Problem
You notice your DLT pipeline begins failing with the following error.
org.apache.spark.sql.streaming.StreamingQueryException: [STREAM_FAILED] Query [id = <id>, runId = <run-id>] terminated with exception: [DELTA_MERGE_MATERIALIZE_SOURCE_FAILED_REPEATEDLY] Keeping the source of the MERGE statement materialized has failed repeatedly. SQLSTATE: XXKST
Cause
Your pipeline is trying to use spot instances which have been terminated, resulting in the loss of nodes and pipeline failure.
To confirm this cause, navigate to your cluster. Click View details > Event log, and filter the events with NODES_LOST.
Then click the Spark UI tab to check for the following error message.
[CHECKPOINT_RDD_BLOCK_ID_NOT_FOUND] Checkpoint block rdd_XXXX not found!

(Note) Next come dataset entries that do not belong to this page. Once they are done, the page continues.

In 5.853 2.938 -8.744
As 7.553 -4.483 -7.33
As 4.284 -1.478 -7.306
As 10.171 -1.462 -7.325
As 7.551 1.502 -7.345
As 4.274 4.425 -7.28
Al 8.902 -2.972 -5.857
In 5.958 -0.028 -5.904
In 11.771 0.008 -5.83
Al 2.947 2.969 -5.819
In 5.69 -5.718 -5.694
As 7.388 -1.66 -4.45
As 7.512 4.418 -4.518
As 7.372 -7.495 -4.442
As 10.357 -4.231 -4.372
As 13.274 -1.6 -4.402
As 4.495 1.611 -4.389
As 10.3 1.638 -4.372
As 4.393 7.501 -4.361
As 4.301 -4.132 -4.264
In 2.814 -0.095 -3.056
Ga 6.065 3.115 -3.144
In 8.895 -5.86 -2.957
In 8.9 -0.102 -3.003
Ga 5.952 -2.894 -2.926
Ga 11.847 -2.928 -2.915
Ga 11.757 2.91 -2.872
In 8.885 5.899 -2.834
As 10.439 -7.384 -1.459
As 7.237 -4.415 -1.511
As 7.258 1.447 -1.461
As 10.513 -1.478 -1.439
As 4.618 -1.398 -1.44
As 1.37 1.486 -1.417
As 4.639 1.524 -1.393
As 10.491 4.406 -1.42
In 8.85 -2.96 -0.055
Al 5.956 -5.894 -0.041
Al 11.752 -5.877 -0.031
In 2.906 -2.88 -0.011
In 8.863 2.997 0.075
Al 6.054 -0.142 0.177
As 10.214 -4.652 1.413
As 10.293 1.296 1.474
As 7.494 -1.415 1.577
Ga 8.875 0.024 2.993

One interstitial As atom (Al6As25Ga6In12, charge -1), loosely relaxed in r2SCAN:
49
Lattice="2.9481 -8.8443 -5.8579 2.9481 8.8443 -5.8579 8.8443 -2.9481 5.8579" pbc="T T T"
In 5.896 -2.83 -8.776
In 5.851 2.949 -8.785
As 7.447 -4.355 -7.306
As 4.246 -1.414 -7.298
As 7.471 1.462 -7.324
As 4.217 4.376 -7.286
As 10.018 -1.496 -7.244
In 5.786 -5.812 -5.858
In 5.833 5.897 -5.855
Al 2.929 -2.873 -5.811
Al 8.736 -2.937 -5.767
In 5.855 0.028 -5.816
Al 8.799 2.889 -5.835
As 7.276 -7.454 -4.481
As 13.271 -1.611 -4.465
As 10.289 -4.258 -4.391
As 4.358 -4.222 -4.359
As 4.347 1.633 -4.369
As 10.264 1.561 -4.379
As 7.262 4.202 -4.44
As 4.415 7.574 -4.416
As 7.282 -1.618 -4.317
In 8.821 -5.94 -2.968
Ga 11.828 -2.927 -2.998
Ga 5.889 -8.81 -2.941
Ga 5.84 -2.952 -2.858
In 2.929 0.012 -2.877
Ga 11.735 2.869 -2.906
Ga 5.795 2.988 -2.905
In 8.769 -0.014 -2.83
In 8.655 5.651 -2.799
As 7.154 -4.529 -1.488
As 10.505 -1.528 -1.523
As 1.276 1.488 -1.485
As 7.099 1.527 -1.461
As 10.486 -7.28 -1.412
As 4.546 -1.478 -1.396
As 10.449 4.34 -1.427
In 8.816 -8.841 -0.068
In 8.922 -3.221 -0.109
Al 11.692 -0.017 0.039
In 8.788 2.903 0.036
Al 5.897 -0.047 0.081
As 8.223 -0.903 0.576
As 10.346 1.415 1.547
As 10.315 -4.624 1.565
As 6.469 -0.888 2.387
Ga 8.813 0 2.923
Al 8.827 -2.946 5.817

One interstitial As atom (Al6As25Ga6In12, charge -3), relaxed in r2SCAN:
49
Lattice="2.9481 -8.8443 -5.8579 2.9481 8.8443 -5.8579 8.8443 -2.9481 5.8579" pbc="T T T"
In 5.542 -2.693 -9.017
Ga 8.761 -0.122 -8.563
As 7.158 -4.113 -7.709
As 4.318 4.459 -7.27
As 10.101 -1.648 -7.178
As 4.264 -1.388 -7.177
As 7.479 1.442 -7.164
In 6.015 -5.793 -5.915
Al 8.781 -3.402 -5.907
Al 2.943 -2.956 -5.821
Al 2.988 3.007 -5.778
Al 8.859 2.953 -5.782
In 5.94 -0.048 -5.64
As 7.455 -1.876 -4.469
As 10.45 1.608 -4.468
As 4.459 -4.248 -4.358
As 4.368 7.605 -4.409
As 13.317 -1.585 -4.335
As 4.417 1.65 -4.3
As 7.353 4.254 -4.319
As 7.166 -7.674 -4.195
As 10.55 -4.203 -4.244
In 9.144 -0.306 -3.212
In 8.847 -5.898 -3.037
In 3.017 -5.882 -2.874
In 2.928 0.013 -2.872
Ga 11.801 2.967 -2.894
Ga 5.904 -2.897 -2.849
Ga 11.871 -2.868 -2.77
Ga 5.848 2.954 -2.726
As 7.473 1.073 -1.966
As 10.493 -7.364 -1.49
As 1.317 1.538 -1.453
As 10.429 4.439 -1.464
As 7.225 -4.433 -1.435
As 4.603 -1.381 -1.384
As 10.56 -1.444 -1.362
In 8.646 2.79 -0.243
As 5.883 2.884 -0.213
In 8.905 -8.912 -0.075
Al 5.953 0.32 -0.063
Al 11.78 -11.731 -0.02
In 8.81 -2.882 0.012
In 2.978 -2.891 0.086
As 10.201 1.362 1.332
As 7.32 -1.204 1.423
As 10.302 -4.545 1.478
In 5.886 -2.874 2.907
Ga 8.87 0.028 2.895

Either the executor that originally checkpointed this partition is no longer alive, or the original RDD is unpersisted.
If this problem persists, you may consider using `rdd.checkpoint()` instead, which is slower than local checkpointing but more fault-tolerant. SQLSTATE: 56000
Solution
Switch to using on-demand instances. In DLT, add the following code snippet to the Settings > JSON settings of your pipeline.
{
"clusters": [
{
"label": "default",
"aws_attributes": {
"availability": "ON_DEMAND"
},
“...”:”…” }
]
}
If you want to continue to use spot instances, enable Apache Spark decommissioning to decrease the chance of data loss.
For more information, review the “Decommission spot instances” section of the Manage compute (AWS | Azure | GCP) documentation.